Spring introduces new airborne challenges, including pollen, mold spores, and fine dust. Higher-efficiency filters, such as MERV-13 or better, where systems allow, can significantly reduce the presence of these contaminants indoors. The U.S. Environmental Protection Agency notes that upgrading filters improves both air quality and occupant well-being, while also supporting standards such as WELL and LEED (EPA).

Optimize Ventilation Strategy

Outdoor air in spring can provide “free cooling” opportunities, but it can also carry pollutants and add to conditioning loads if not carefully managed. Economizers should be tuned for performance, and demand-controlled ventilation (DCV) should align intake with occupancy levels. Studies have shown that DCV can reduce ventilation-related energy costs by as much as 80% in certain building types (MDPI).

Manage Humidity

Relative humidity plays a major role in both comfort and health outcomes. Keeping RH in the 40–60% range reduces risks of microbial growth while maintaining comfort and limiting respiratory irritation.
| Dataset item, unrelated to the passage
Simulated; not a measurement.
{"series": "H beside an impurity on one O site of amorphous InGaZnO₄ (at O74) in a stack of amorphous Al₂O₃ on amorphous InGaZnO₄, by the impurity", "what_changes": "the impurity", "about": "These values are gathered from the members' own records, and the series may have further members that aren't given here. A pair of members is compared in the methods that have both. The methods disagree on it if two put it in opposite orders, each by more than any stated margin, and it's otherwise too close to tell if one is within that margin. Signs are counted likewise. A percentage is null where the mean size is within the margin. Agreement between methods doesn't show that they're right.", "quantities": [{"quantity": "the binding energy against the free atoms or radicals, in eV, with the Fermi level at mid-gap in amorphous InGaZnO₄", "methods_and_checks": ["Plane-wave PAW DFT, with waves that fade out about a cutoff of 510 eV and end at 561, the one k-point (¼, ¼, ¼) and 0.01 eV of Gaussian smearing. The meta-GGA r²SCAN and the screened hybrid HSE06 each relaxed all the atoms, at a fixed lattice. The learned potential PET-MAD proposed the forms. Each defect is in its lowest held charge, and a group such as OH is whole unless a note says otherwise. A layer's band edges are calculated apart, in the same functional on a k-mesh, and lined up by the potential at its inner atoms. They are the bulk material's, and lack a thin layer's confinement, though a monolayer's are those of the lone sheet. A crystal's have r²SCAN's shift from spin–orbit coupling, which nothing else has, and a glass's lie in the tails of its bands. Against 10 measured activation energies of H₂'s reaction with dangling bonds and of the H's loss, with zero-point terms, HSE06 was 0.35 eV off on average (16% of their size). That missed our marks, but beat predicting no change between like cases. The others' mean misses were: HISS 0.36 eV (17%), r²SCAN 0.39 eV (18%). At the Si and Ge of a channel, its barriers counted from H₂ in the gas were on average 0.33 eV too low (21%), and its energies to free an H atom 0.48 eV too high (18%). Those are all in Si, SiGe, SiC or SiO₂, and no other material's, passivant's or step's energy was checked. r²SCAN's anharmonic X–H stretches were on average 2.2% from 12 measured ones, some of them on free surfaces. That missed our marks, but beat predicting no change between like cases. Against 10 measured levels of dangling bonds at Si and SiC under SiO₂, HSE06 was 0.58 eV off on average (28% of the gap). That failed our check, as it did no better between like cases than predicting no change. On Si its +1/0 levels were on average 0.31 eV too low (28%), and its 0/−1 levels 0.13 eV too high (12%). On SiC those of a C adatom over a second-layer C, which may not be the measured centre, were 2.01 eV too high (62%). Against 46 measured levels of main-group defects in bulk crystals, placed in the middle of such stacks' channels, HSE06 gave a value for 43, and was 0.13 eV off on average (7% of the gap). That missed our marks, but beat predicting no change between like cases. Against 24 measured levels of transition metals placed likewise, HSE06 was 0.18 eV off on average (13% of the gap). That passed our check. Against 9 measured levels in insulators, which are less surely assigned, HSE06 gave a value for 7, and was 0.54 eV off on average (8% of the insulator's calculated gap), mostly too low. That missed our marks, but beat predicting no change between like cases. Against 36 measured valence offsets at insulators, HSE06 was 0.73 eV off on average (36% of their size), mostly too low. That missed our marks, but beat predicting no change between like cases. HSE06's isotropic hyperfine couplings were a median of 22% from 9 measured ones. That missed our marks, but beat predicting no change between like cases. For amorphous Al₂O₃ on amorphous InGaZnO₄, the HSE06 barrier for holes from amorphous InGaZnO₄ into amorphous Al₂O₃, as a mean over its interfaces, is 1.21 eV (127%) under one laboratory's measurement, and has the opposite sign, so which side's band edge is the higher is probably wrong here."], "members": [{"member": "N", "note": "At mid-gap HSE06 has the charge +3 when bare, and +4 with the passivant. In HSE06's charge +4, +3 and +2 the passivant isn't bonded to N271, as it is in the rest. A level between the two sorts moves the passivant, which may have a barrier. Bare: In r²SCAN charge +2 lies 0.15 eV lower once the defect has moved to a site nearby, which isn't counted here. Bare: In HSE06 these atoms have left their sites in the clean stack, by up to 2.3 Å: in charge +3, N271 and O81; in charge +2 and +1, O81. The energies and levels of such a charge include that rearrangement. With the passivant: In HSE06 these atoms have left their sites in the clean stack, by up to 1.8 Å: in charge +4, N271 and O138. The energies and levels of such a charge include that rearrangement. With the passivant: In HSE06's charge +4 the stack has rebonded well beyond the defect, and an atom over 5 Å away has moved by over 1 Å. Its energy and levels include that rearrangement. With the passivant: The search stops at charge +4, though in HSE06 that could still lose an electron at the defect. So +5 or a further charge may be lower over much or all of the range in which +4 is given as the lowest, and the energies there may be a metastable state's.", "HSE06": 4.2, "HISS": 4.38, "r²SCAN": 4.07}]}, {"quantity": "the energy that passivation takes up, in eV, with atoms exchanged with their elements and the Fermi level at mid-gap in amorphous InGaZnO₄", "methods_and_checks": ["Plane-wave PAW DFT, with waves that fade out about a cutoff of 510 eV and end at 561, the one k-point (¼, ¼, ¼) and 0.01 eV of Gaussian smearing. The meta-GGA r²SCAN and the screened hybrid HSE06 each relaxed all the atoms, at a fixed lattice. The learned potential PET-MAD proposed the forms. Each defect is in its lowest held charge, and a group such as OH is whole unless a note says otherwise. A layer's band edges are calculated apart, in the same functional on a k-mesh, and lined up by the potential at its inner atoms. They are the bulk material's, and lack a thin layer's confinement, though a monolayer's are those of the lone sheet. A crystal's have r²SCAN's shift from spin–orbit coupling, which nothing else has, and a glass's lie in the tails of its bands. Against 10 measured activation energies of H₂'s reaction with dangling bonds and of the H's loss, with zero-point terms, HSE06 was 0.35 eV off on average (16% of their size). That missed our marks, but beat predicting no change between like cases. The others' mean misses were: HISS 0.36 eV (17%), r²SCAN 0.39 eV (18%). At the Si and Ge of a channel, its barriers counted from H₂ in the gas were on average 0.33 eV too low (21%), and its energies to free an H atom 0.48 eV too high (18%). Those are all in Si, SiGe, SiC or SiO₂, and no other material's, passivant's or step's energy was checked. r²SCAN's anharmonic X–H stretches were on average 2.2% from 12 measured ones, some of them on free surfaces. That missed our marks, but beat predicting no change between like cases. Against 10 measured levels of dangling bonds at Si and SiC under SiO₂, HSE06 was 0.58 eV off on average (28% of the gap). That failed our check, as it did no better between like cases than predicting no change. On Si its +1/0 levels were on average 0.31 eV too low (28%), and its 0/−1 levels 0.13 eV too high (12%). On SiC those of a C adatom over a second-layer C, which may not be the measured centre, were 2.01 eV too high (62%). Against 46 measured levels of main-group defects in bulk crystals, placed in the middle of such stacks' channels, HSE06 gave a value for 43, and was 0.13 eV off on average (7% of the gap). That missed our marks, but beat predicting no change between like cases. Against 24 measured levels of transition metals placed likewise, HSE06 was 0.18 eV off on average (13% of the gap). That passed our check. Against 9 measured levels in insulators, which are less surely assigned, HSE06 gave a value for 7, and was 0.54 eV off on average (8% of the insulator's calculated gap), mostly too low. That missed our marks, but beat predicting no change between like cases. Against 36 measured valence offsets at insulators, HSE06 was 0.73 eV off on average (36% of their size), mostly too low. That missed our marks, but beat predicting no change between like cases. HSE06's isotropic hyperfine couplings were a median of 22% from 9 measured ones. That missed our marks, but beat predicting no change between like cases. For amorphous Al₂O₃ on amorphous InGaZnO₄, the HSE06 barrier for holes from amorphous InGaZnO₄ into amorphous Al₂O₃, as a mean over its interfaces, is 1.21 eV (127%) under one laboratory's measurement, and has the opposite sign, so which side's band edge is the higher is probably wrong here."], "members": [{"member": "N", "note": "At mid-gap HSE06 has the charge +3 when bare, and +4 with the passivant. In HSE06's charge +4, +3 and +2 the passivant isn't bonded to N271, as it is in the rest. A level between the two sorts moves the passivant, which may have a barrier. Bare: In r²SCAN charge +2 lies 0.15 eV lower once the defect has moved to a site nearby, which isn't counted here. Bare: In HSE06 these atoms have left their sites in the clean stack, by up to 2.3 Å: in charge +3, N271 and O81; in charge +2 and +1, O81. The energies and levels of such a charge include that rearrangement. With the passivant: In HSE06 these atoms have left their sites in the clean stack, by up to 1.8 Å: in charge +4, N271 and O138. The energies and levels of such a charge include that rearrangement. With the passivant: In HSE06's charge +4 the stack has rebonded well beyond the defect, and an atom over 5 Å away has moved by over 1 Å. Its energy and levels include that rearrangement. With the passivant: The search stops at charge +4, though in HSE06 that could still lose an electron at the defect. So +5 or a further charge may be lower over much or all of the range in which +4 is given as the lowest, and the energies there may be a metastable state's.", "HSE06": -1.94, "HISS": -2.12, "r²SCAN": -1.74}]}, {"quantity": "the level +4/+3 with the passivant, in eV over the valence edge of amorphous InGaZnO₄", "methods_and_checks": ["Plane-wave PAW DFT, with waves that fade out about a cutoff of 510 eV and end at 561, the one k-point (¼, ¼, ¼) and 0.01 eV of Gaussian smearing. The meta-GGA r²SCAN and the screened hybrid HSE06 each relaxed all the atoms, at a fixed lattice. The learned potential PET-MAD proposed the forms. Each defect is in its lowest held charge, and a group such as OH is whole unless a note says otherwise. A layer's band edges are calculated apart, in the same functional on a k-mesh, and lined up by the potential at its inner atoms. They are the bulk material's, and lack a thin layer's confinement, though a monolayer's are those of the lone sheet. A crystal's have r²SCAN's shift from spin–orbit coupling, which nothing else has, and a glass's lie in the tails of its bands. Against 10 measured activation energies of H₂'s reaction with dangling bonds and of the H's loss, with zero-point terms, HSE06 was 0.35 eV off on average (16% of their size). That missed our marks, but beat predicting no change between like cases. The others' mean misses were: HISS 0.36 eV (17%), r²SCAN 0.39 eV (18%). At the Si and Ge of a channel, its barriers counted from H₂ in the gas were on average 0.33 eV too low (21%), and its energies to free an H atom 0.48 eV too high (18%). Those are all in Si, SiGe, SiC or SiO₂, and no other material's, passivant's or step's energy was checked. r²SCAN's anharmonic X–H stretches were on average 2.2% from 12 measured ones, some of them on free surfaces. That missed our marks, but beat predicting no change between like cases. Against 10 measured levels of dangling bonds at Si and SiC under SiO₂, HSE06 was 0.58 eV off on average (28% of the gap). That failed our check, as it did no better between like cases than predicting no change. On Si its +1/0 levels were on average 0.31 eV too low (28%), and its 0/−1 levels 0.13 eV too high (12%). On SiC those of a C adatom over a second-layer C, which may not be the measured centre, were 2.01 eV too high (62%). Against 46 measured levels of main-group defects in bulk crystals, placed in the middle of such stacks' channels, HSE06 gave a value for 43, and was 0.13 eV off on average (7% of the gap). That missed our marks, but beat predicting no change between like cases. Against 24 measured levels of transition metals placed likewise, HSE06 was 0.18 eV off on average (13% of the gap). That passed our check. Against 9 measured levels in insulators, which are less surely assigned, HSE06 gave a value for 7, and was 0.54 eV off on average (8% of the insulator's calculated gap), mostly too low. That missed our marks, but beat predicting no change between like cases. Against 36 measured valence offsets at insulators, HSE06 was 0.73 eV off on average (36% of their size), mostly too low. That missed our marks, but beat predicting no change between like cases. HSE06's isotropic hyperfine couplings were a median of 22% from 9 measured ones. That missed our marks, but beat predicting no change between like cases. For amorphous Al₂O₃ on amorphous InGaZnO₄, the HSE06 barrier for holes from amorphous InGaZnO₄ into amorphous Al₂O₃, as a mean over its interfaces, is 1.21 eV (127%) under one laboratory's measurement, and has the opposite sign, so which side's band edge is the higher is probably wrong here."], "members": [{"member": "N", "note": "In HSE06 these two charges are never the lowest together. In HSE06's charge +4, +3 and +2 the passivant isn't bonded to N271, as it is in the rest. A level between the two sorts moves the passivant, which may have a barrier. Bare: In r²SCAN charge +2 lies 0.15 eV lower once the defect has moved to a site nearby, which isn't counted here. Bare: In HSE06 these atoms have left their sites in the clean stack, by up to 2.3 Å: in charge +3, N271 and O81; in charge +2 and +1, O81. The energies and levels of such a charge include that rearrangement. With the passivant: In HSE06 these atoms have left their sites in the clean stack, by up to 1.8 Å: in charge +4, N271 and O138. The energies and levels of such a charge include that rearrangement. With the passivant: In HSE06's charge +4 the stack has rebonded well beyond the defect, and an atom over 5 Å away has moved by over 1 Å. Its energy and levels include that rearrangement. With the passivant: The search stops at charge +4, though in HSE06 that could still lose an electron at the defect. So +5 or a further charge may be lower over much or all of the range in which +4 is given as the lowest, and the energies there may be a metastable state's.", "HSE06": 2.16, "HISS": 2.83, "TASK": 1.62, "r²SCAN": 1.14}]}]}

Spring often marks the point where humidity begins to rise, making monitoring especially important. Guidance from ASHRAE and public health research identifies this band as the optimal range for building health (ASHRAE).

Track IAQ in Real Time

Monitoring key indicators such as CO₂, PM₂.₅, and relative humidity provides a more accurate picture of performance than relying on tenant feedback alone. Real-time IAQ data supports proactive adjustments, informs ESG reporting, and strengthens communication with tenants and investors.

The Business Case

The winter-to-spring transition has direct implications for both building performance and financial outcomes. Poor indoor air quality is one of the leading drivers of tenant dissatisfaction, with a CBRE survey finding that air quality consistently ranks among the top three factors influencing retention (CBRE). At the same time, adjusting systems during the shoulder season helps reduce wasted energy and can prevent costly summer demand charges from accumulating later in the year.

The transition period also matters for ESG and investor relations. More stakeholders are expecting verifiable data that demonstrates how portfolios align air quality with energy efficiency and carbon reduction goals. Finally, the operational strain that comes with short cycling and poorly tuned systems can shorten equipment lifespan. Addressing these issues during the seasonal shift not only reduces immediate costs but also supports long-term asset longevity and capital planning.

The change from winter to spring can be a revealing period for building operations. Indoor air quality, energy use, and occupant comfort all interact differently during this time, making it a valuable checkpoint for property teams.

Recommissioning, filtration upgrades, ventilation tuning, humidity management, and real-time IAQ tracking are approaches that highlight how buildings respond to variability. Rather than viewing the season as a challenge, it can be seen as an opportunity to better understand performance and to build resilience for the year ahead.